Clearly this was no ordinary leadership training event. Instead of a classroom or conference hall these students worked and learned in the training grounds surrounding one of our country’s largest military training facilities. Rather than listening to the lecture of an academic or pundit, the lessons were hands-on, in the field, with visceral instruction provided by the best trained leaders our nation can produce. This was a Project RELO mission, and it was here that corporate executives and veterans collaborated to teach, learn, team and lead by example.
There is nothing typical about Project RELO. As a nonprofit dedicated to correcting the veteran underemployment problem, its focus is on corporate America. With 35percent of firms citing the talent gap as one of their greatest challenges, organizations are hungry for employees that are resilient, adaptive, selfless team members and skilled leaders. Companies that send executives on a Project RELO mission invest in the leaders they have, while simultaneously coming to understand that our veterans are rich in the skills and character that they require running and growing their businesses.
"With 35 percent of firms citing the talent gap as one of their greatest challenges, organizations are hungry for employees that are resilient, adaptive, selfless team members and skilled leader"
The immersive, physical, and even gritty environment in which the training was conducted was similarly unique. Starting on Camp Grayling in Northern Michigan, the course began in the military training facilities where participants fired simulated rounds from real machine guns and other military weapons. Convoy training and virtual reality simulations enhanced the instruction and laid the framework for understanding the nature and extent of how our military members are trained.
Yet it was on the second day that participants learned that there is far more to our veterans than firing weapons and destroying the enemy. Through interaction and example, Project RELO’s veteran mentors and instructors made it clear why our military is the world’s mightiest, not just because of the technological dominance of our weapons, but also because of the strength of our service members’ character and training. As one executive observed during the last Project RELO mission, “I simply had no idea that our veterans have such a diverse and relevant set of skills.” He ended with, “I need people like this”.

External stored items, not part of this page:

rhodium (Rh)  -  He interstitial migration, path: the lowest for long-range travel  PBEsol  this method missed its lab check  migration barrier at a hydrostatic volume change of -1.5% 0.232 eV; migration barrier at a hydrostatic volume change of +1.5% 0.180 eV; migration barrier at -1% strain under uniaxial stress along [100] in the most favourable orientation 0.202 eV; migration barrier at +1% strain under uniaxial stress along [100] in the most favourable orientation 0.193 eV
anatase titanium dioxide  -  Cu interstitial migration, path: the lowest for long-range travel, charge +2  r²SCAN  the supercell may bias an open shell's anisotropy; not checked against measurements  migration barrier at a hydrostatic volume change of -1.5% 0.942 eV; migration barrier at a hydrostatic volume change of +1.5% 0.895 eV; migration barrier at -2% biaxial strain in the (001) plane 0.835 eV; migration barrier at +2% biaxial strain in the (001) plane 0.951 eV; migration barrier at -1% strain under uniaxial stress along [100] in the most favourable orientation 0.836 eV; migration barrier at +1% strain under uniaxial stress along [100] in the most favourable orientation 0.863 eV
molybdenum (Mo)  -  C interstitial migration, path: the lowest for long-range travel  PBEsol  this method missed its lab check  migration barrier at a hydrostatic volume change of -1.5% 1.363 eV; migration barrier at a hydrostatic volume change of +1.5% 1.315 eV; migration barrier at -2% biaxial strain in the (110) plane in the most favourable orientation 1.298 eV; migration barrier at +2% biaxial strain in the (110) plane in the most favourable orientation 1.399 eV; migration barrier at -1% strain under uniaxial stress along [100] in the most favourable orientation 1.302 eV; migration barrier at +1% strain under uniaxial stress along [100] in the most favourable orientation 1.424 eV
gallium nitride (GaN)  -  Ar interstitial migration, path: the lowest for long-range travel within one plane, charge 0  r²SCAN  not checked against measurements  migration barrier at a hydrostatic volume change of -1.5% 1.287 eV; migration barrier at a hydrostatic volume change of +1.5% 1.236 eV; migration barrier at -2% biaxial strain in the (001) plane 1.764 eV; migration barrier at +2% biaxial strain in the (001) plane 0.824 eV; migration barrier at -1% strain under uniaxial stress along [100] in the most favourable orientation 1.331 eV; migration barrier at +1% strain under uniaxial stress along [100] in the most favourable orientation 1.183 eV
cubic Y2O3  Ia-3  Ge migration by the vacancy mechanism, path: the lowest for long-range travel, on Y's site, paired with a vacancy of Y, charge -2  r²SCAN  a rival form or path lies close; not checked against measurements  migration barrier at a hydrostatic volume change of -1.5% 2.525 eV; migration barrier at a hydrostatic volume change of +1.5% 2.582 eV; migration barrier at -2% biaxial strain in the (001) plane in the most favourable orientation 2.382 eV; migration barrier at -1% strain under uniaxial stress along [110] in the most favourable orientation 2.505 eV; migration barrier at +1% strain under uniaxial stress along [110] in the most favourable orientation 2.518 eV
With LDA, we obtain for PdInPb (Ima2) an average volume per atom of 21 A^3/atom. Calculations on Fe substituting for Ni in Sc2MnNi2 (C2/m) (1 in 12) with r²SCAN yield an average DOS within approximately ±0.4 eV of the Fermi level of 0.722 states/eV per atom, a degree of spin polarisation around E_F of -2.14 %, a total spin magnetic moment of the cell of 1.509 μB and a maximum local spin moment of 3.833 μB. With AM05, we obtain for a (001) slab of Sc4TiO4Se4 (C2/m) (16.2 Å film) (remark: doubtful: it includes the strain energy of another functional's geometry) a γ_surf of 0.8 J/m^2. With HSE, we obtain for Hf4SiC2 (P21/m) an average DOS within approximately ±0.4 eV of the Fermi level of 0.297 states/eV per atom. Calculations on Rh2In2Sn (P4/mbm) with r²SCAN yield an a-axis length of 7.030 Å and a c-axis lattice parameter of 3.778 Å. Calculations on a (100) slab of Hf5N4 (I4/m) (7.1 Å film) with BLYP yield a workfunction of 2.0 eV. Calculations on a (100) slab of MoIr2Co (I4/mmm) (3.8 Å film) with r²SCAN+rVV10 (remark: doubtful) yield a degree of spin polarisation around E_F of 18.35 %. With vdW-DF-C09, we obtain for substitutional nitrogen on the oxygen site (next to 3 Ge) in TiGeO4 (Pmmm) (12.5% N) a computed maximum bandgap in the neighbourhood of the Fermi energy of 0.661 eV and a computed energy of the lowest unoccupied state relative to the highest occupied state of 0.661 eV. Calculations on substitutional tellurium on the phosphorus site in TiNi4P2 (P42/mnm) (1 in 8) with r²SCAN+rVV10 yield a ΔE_sub of 2.6 eV. Calculations on Cr5WOs2S8 (P1) with TASK yield an average DOS within approximately ±0.4 eV of the Fermi level of 0.435 states/eV per atom. With GGA-PBEsol, we obtain for Ga2CrAlO6 (R3) a Poisson's ratio (Hill) of 0.289, a longitudinal acoustic velocity (polycrystalline average) of 8.248 km/s, a shear sound speed (polycrystalline) of 4.490 km/s and a Debye characteristic temperature from elastic data of 706.6 K. Calculations on substitutional gallium on the tin site (next to 2 Si and 2 Sn) in Sn2GeSi11 (P1) (1 in 4) with HSE yield an average DOS within approximately ±0.4 eV of the Fermi level of 0.028 states/eV per atom. With LDA, we obtain for substitutional sulfur on the nitrogen site in MAX-phase Zr2InN (1 in 8) (remark: doubtful: it includes the strain energy of another functional's geometry) a ΔE_sub of 1.8 eV. With r²SCAN+D3(BJ), we obtain for substitutional antimony on the sulfur site in Ga4TeSe2S (P3m1) (1 in 4) (remark: doubtful) a ΔE_sub of 1.9 eV. With HSE, we obtain for CrSbS3 (Pnma) an a-axis length of 8.874 Å, a lattice constant b of 3.633 Å, a c-axis lattice parameter of 12.97 Å, a density ρ of 4.289 g cm⁻³, a mean nearest-neighbour (NN) spacing of 2.434 Å and a separation of the closest pair of atoms of 2.374 Å. Experimentally, CrSbS3 (Pnma) has a = 8.665, b = 3.619, c = 12.872 Å (diffraction, on the paper's own axes). With r²SCAN, we obtain for a neutral silicon antisite on the nickel site in TaNiSi (Pnma) (24-atom cell) an average DOS within approximately ±0.4 eV of the Fermi level of 0.405 states/eV per atom.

Leadership instruction was only one aspect of the Project RELO exercise. Other “lessons” were spontaneous and profound. In one case, an executive participant balked at navigating the underground tunnels in the combat town training area. Claustrophobia made the underground walls feel like they were destined to crush him. Having to choose between succumbing to his fears, and potentially disappointing the decorated war hero directly in front of him, he chose to press ahead. As he emerged from the tunnel complex his elation was real, his pride and sense of accomplishment palpable.
Another lesson was taught and learned when the group was observing a live-fire mortar exercise. An executive participant dropped a coveted challenge coin, quickly losing it between the floorboards of the observation deck. As he looked down to determine whether there was any way to retrieve the lost item, he noticed two veteran team members were already crawling underneath the structure to retrieve the coin.
Throughout life we often forget that which we once learned. Reminders are often necessary. During Project RELO missions, we recall many important, basic tenets. In this case, everyone was reminded that great leadership requires superlative followership, and that selflessness is a critical virtue for any effective team member. It is also an essential ingredient for any leader.
The third and final day ended quietly. Like the two mornings before, the group fired up their vehicles and lined up in formation to depart. Today, no artillery blasted the nearby ranges. The 50 cals were silent. As the group navigated the winding trails there was a sense of accomplishment, but also something bigger and more pervasive. Both business executives and military veterans alike had earned each others respect and trust. Life-long lessons were learned, bonds were formed, and memories created that will never be forgotten. All in a span of 72 hours; clearly this was no ordinary leadership training event.